AI Safety Research

Ramana Kumar

PhD student

University of Cambridge

ramana.kumar@gmail.com

Project: Applying Formal Verification to Reflective Reasoning

Amount Recommended:    $36,750

Project Summary

One path to significantly smarter-than-human artificial agents involves self-improvement, i.e., agents doing artificial intelligence research to make themselves even more capable. If such an agent is designed to be robust and beneficial, it should only execute self-modifying actions if it knows they are improvements, which, at a minimum, means being able to trust that the modified agent only takes safe actions. However, trusting the actions of a similar or smarter agent can lead to problems of self-reference, which can be seen as sophisticated versions of the liar paradox (which shows that the self-referential sentence “this sentence is false” cannot be consistently true or false). Several partial solutions to these problems have recently been proposed. However, current software for formal reasoning does not have sufficient support for self-referential reasoning to make these partial solutions easy to implement and study. In this project, we will implement a toy model of agents using these partial solutions to reason about self-modifications, in order to improve our understanding of the challenges of implementing self-referential reasoning, and to stimulate work on tools suitable for it.

Technical Abstract

Artificially intelligent agents designed to be highly reliable are likely to include a capacity for formal deductive reasoning to be applied in appropriate situations, such as when reasoning about computer programs including other agents and future versions of the same agent. However, it will not always be possible to model other agents precisely: considering more capable agents, only abstract reasoning about their architecture is possible. Abstract reasoning about the behavior of agents that justify their actions with proofs lead to problems of self-reference and reflection: Godel’s second incompleteness theorem shows that no sufficiently strong proof system can prove its own consistency, making it difficult for agents to show that actions their successors have proven to be safe are in fact safe (since an inconsistent proof system would be able to prove any action “safe”). Recently, some potential approaches to circumventing this obstacle have been proposed in the form of pen-and-paper proofs.

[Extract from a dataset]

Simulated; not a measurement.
{"material": "amorphous Si₆₃C₂₃H₁₄ at 2.222 g/cm³", "nominal_atomic_percent": {"C": 23.0, "H": 14.0, "Si": 63.0}, "how_its_cells_were_made": "Learned potentials (NEPs) cooled 6 melts of about 113 atoms (starting temperature 2800 to 3400 K) at 6.2 to 100 K/ps, at the stated density. Of several coolings of each, the amorphous one of lowest energy was annealed by the learned potential PET-MAD. The amorphous ones were 1 from NEP89 and 5 from the NEP fitted to PBEsol. VASP, in r²SCAN+rVV10 without spin, then relaxed each glass's atoms at 0 K. Springs hindered gas molecules from forming while it was hot. The density is an input. So fast a quench leaves far more dangling bonds than a real film has, and the composition may really crystallise or unmix.", "cell": "Number 3 of 6. One cell's values scatter about the glass's.", "atoms_in_the_cell": {"C": 26, "H": 16, "Si": 72}, "structure": {"method": "A learned potential's quench, last relaxed in r²SCAN+rVV10 by our DFT code.", "cubic_cell_side_angstrom": 12.066, "positions_angstrom": {"C": [[7.45, 1.86, 6.37], [5.26, 0.03, 9.58], [5.8, 6.91, 10.49], [9.82, 3.43, 11.06], [7.96, 1.49, 3.19], [6.03, 2.82, 1.83], [8.7, 5.69, 9.35], [7.68, 1.27, 11.95], [9.93, 2.63, 8.13], [10.38, 0.54, 10.5], [10.46, 1.62, 1.48], [11.81, 5.48, 9.94], [4.78, 2.42, 11.33], [7.08, 4.5, 11.64], [4.2, 5.25, 0.6], [11.96, 4.33, 0.77], [7.58, 7.27, 4.56], [10.22, 2.52, 4.81], [0.7, 2.58, 10.23], [8.91, 4.23, 1.91], [5.87, 11.65, 2.06], [7.16, 2.47, 9.45], [8.9, 4.88, 6.24], [9.8, 6.35, 0.07], [6.9, 6.88, 1.41], [7.06, 4.08, 4.42]], "H": [[0.65, 0.32, 2.41], [8.21, 10.91, 9.97], [0.03, 6.52, 10.14], [2.5, 1.01, 5.02], [3.67, 6.73, 5.0], [3.58, 10.35, 1.27], [10.95, 9.06, 1.93], [8.89, 8.31, 2.17], [5.88, 8.81, 3.05], [2.3, 11.64, 3.13], [9.34, 11.25, 0.66], [5.69, 10.45, 7.4], [1.35, 7.11, 11.25], [3.73, 11.71, 7.28], [4.59, 8.03, 0.72], [6.25, 5.82, 6.41]], "Si": [[7.97, 10.61, 4.63], [5.07, 0.3, 3.71], [10.04, 5.27, 10.61], [10.81, 2.29, 9.89], [10.38, 5.69, 5.36], [3.27, 9.14, 10.35], [9.16, 11.81, 9.23], [11.8, 7.32, 6.6], [10.88, 9.08, 3.44], [5.48, 3.79, 0.35], [6.91, 10.18, 2.52], [9.55, 8.12, 11.46], [10.44, 10.48, 7.83], [8.14, 5.54, 0.79], [3.55, 8.19, 8.05], [7.58, 8.64, 5.9], [9.57, 4.61, 7.94], [4.45, 2.34, 2.76], [7.52, 3.32, 2.83], [11.55, 9.41, 11.36], [0.79, 8.24, 4.34], [9.45, 0.58, 0.11], [0.85, 3.48, 6.84], [6.92, 1.16, 1.61], [5.94, 3.74, 8.7], [8.75, 7.64, 9.28], [1.52, 8.44, 11.9], [0.77, 4.33, 11.07], [11.36, 6.07, 1.24], [7.86, 8.54, 1.07], [10.28, 3.37, 0.81], [5.14, 10.55, 10.56], [2.1, 2.39, 8.74], [5.35, 6.81, 0.3], [1.4, 8.88, 7.5], [11.04, 2.03, 6.57], [0.93, 3.72, 2.27], [6.14, 1.3, 10.54], [7.14, 0.73, 4.8], [5.75, 8.96, 7.51], [5.6, 2.47, 6.77], [0.29, 1.5, 1.57], [12.0, 11.62, 10.74], [11.46, 11.66, 6.11], [6.29, 7.15, 3.19], [8.01, 2.97, 11.05], [1.32, 1.3, 11.55], [8.47, 3.22, 5.45], [3.98, 6.92, 9.92], [9.81, 1.31, 3.28], [11.81, 5.28, 8.0], [2.92, 11.73, 4.48], [6.9, 5.43, 9.99], [4.58, 11.32, 0.71], [4.32, 5.86, 3.97], [0.17, 9.93, 9.17], [2.93, 5.41, 2.09], [3.07, 5.12, 11.09], [10.2, 11.19, 4.18], [1.41, 10.26, 5.6], [4.24, 0.71, 8.2], [7.38, 5.61, 5.45], [9.34, 7.31, 3.87], [8.26, 1.66, 8.16], [10.01, 5.36, 2.95], [11.62, 3.88, 4.46], [5.18, 3.7, 4.68], [9.62, 8.41, 7.23], [6.51, 8.54, 9.74], [3.6, 1.41, 0.36], [1.35, 7.29, 1.99], [3.94, 3.37, 9.87]]}}, "density": {"method": "It's an input.", "g_per_cm3": 2.22}, "pressure": {"method": "The static pressure at that density, in r²SCAN+rVV10 by our DFT code.", "known_error": "It was within 1.5 GPa of VASP's in 19 films. It depends on the quench, and isn't a prediction of a deposited film's stress.", "gpa": -4.3}, "thermal_conductivity": {"method": "Calculated by the harmonic theory of Allen and Feldman, in r²SCAN+rVV10 without spin, by our plane-wave PAW DFT code. That relaxed the cell's atoms again at its volume, to 0.003 eV/Å, and found its force constants by perturbation theory, at 500 eV and the k-point (¼, ¼, ¼). They were interpolated to 4×4×4 wavevectors, with the long-ranged forces of the Born charges. A mode's diffusivity sums its couplings to the others by the heat flux, and we gave that sum's delta function a Gaussian's standard deviation of 1.2 meV, which is four spacings of the lower half of the modes. The modes have Bose–Einstein statistics, and the structure is frozen at every temperature. Anharmonicity, the long free paths of sound waves, any electrons' heat and a film's interfaces are left out.", "known_error": "It failed its check, and can read far too low. For 17 films of silicon nitride, silicon and carbon at room temperature, it gave a median 0.7 of the measured value, and 0.4 to 1.0 for eight in ten. It told them apart no better than one constant does. Hydrogenated silicon came out at a third of the measured value, and a bulk diamond-like carbon at under a tenth. Three carbon films read 0.8 to 1.5 at room temperature, and 0.4 to 0.9 at 100 K.", "cautions": ["Some of these results are doubtful; see the notes after them."], "at_300_k_w_per_m_k": 0.65, "along_x_y_and_z_at_300_k_w_per_m_k": [0.632, 0.617, 0.701], "by_temperature_w_per_m_k": {"100 K": 0.339, "150 K": 0.474, "200 K": 0.559, "250 K": 0.614, "300 K": 0.65, "400 K": 0.693, "500 K": 0.716, "600 K": 0.73}, "notes_on_the_results": {"cautions": ["In this cell, halving or doubling the Gaussian changes the value at 100 K by 14%."]}}, "dielectric_response": {"method": "Perturbation theory in r²SCAN+rVV10 by our DFT code, on a shifted 2×2×2 mesh, with the ions' part from the harmonic modes at Γ. One soft mode can dominate that part in a cell.", "known_error": "These weren't checked against measurements, and defect levels in a quenched cell's gap can inflate them. In 16 cells the electronic constant was a median 7% above that of a method in VASP, and the static one 11%.", "electronic_dielectric_constant": 11.8, "static_dielectric_constant": 14.9, "mean_born_charges_e": {"C": -2.94, "H": -0.63, "Si": 1.2}}, "run_times": ["r²SCAN+rVV10 relaxation, perturbation theory with a field and Allen–Feldman sums in our DFT code (114 atoms): 1,823 s on 16 vCPUs (AMD EPYC)."]}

We propose building and studying implementations of agents using these approaches, to better understand the challenges of implementing tools that are able to support this type of reasoning, and to stimulate work in the interactive theorem proving community on this kind of tools.

Workshop Participation

  1. Colloquium Series on Robust and Beneficial AI (CSRBAI) – May 27-June 17, 2016.
  2. Self-Reference, Type Theory, and Formal Verification – April 1-3, 2016
    • In this conference, hosted by MIRI, participants worked on questions of self-reference in type theory and automated theorem provers, with the goal of studying systems that model themselves.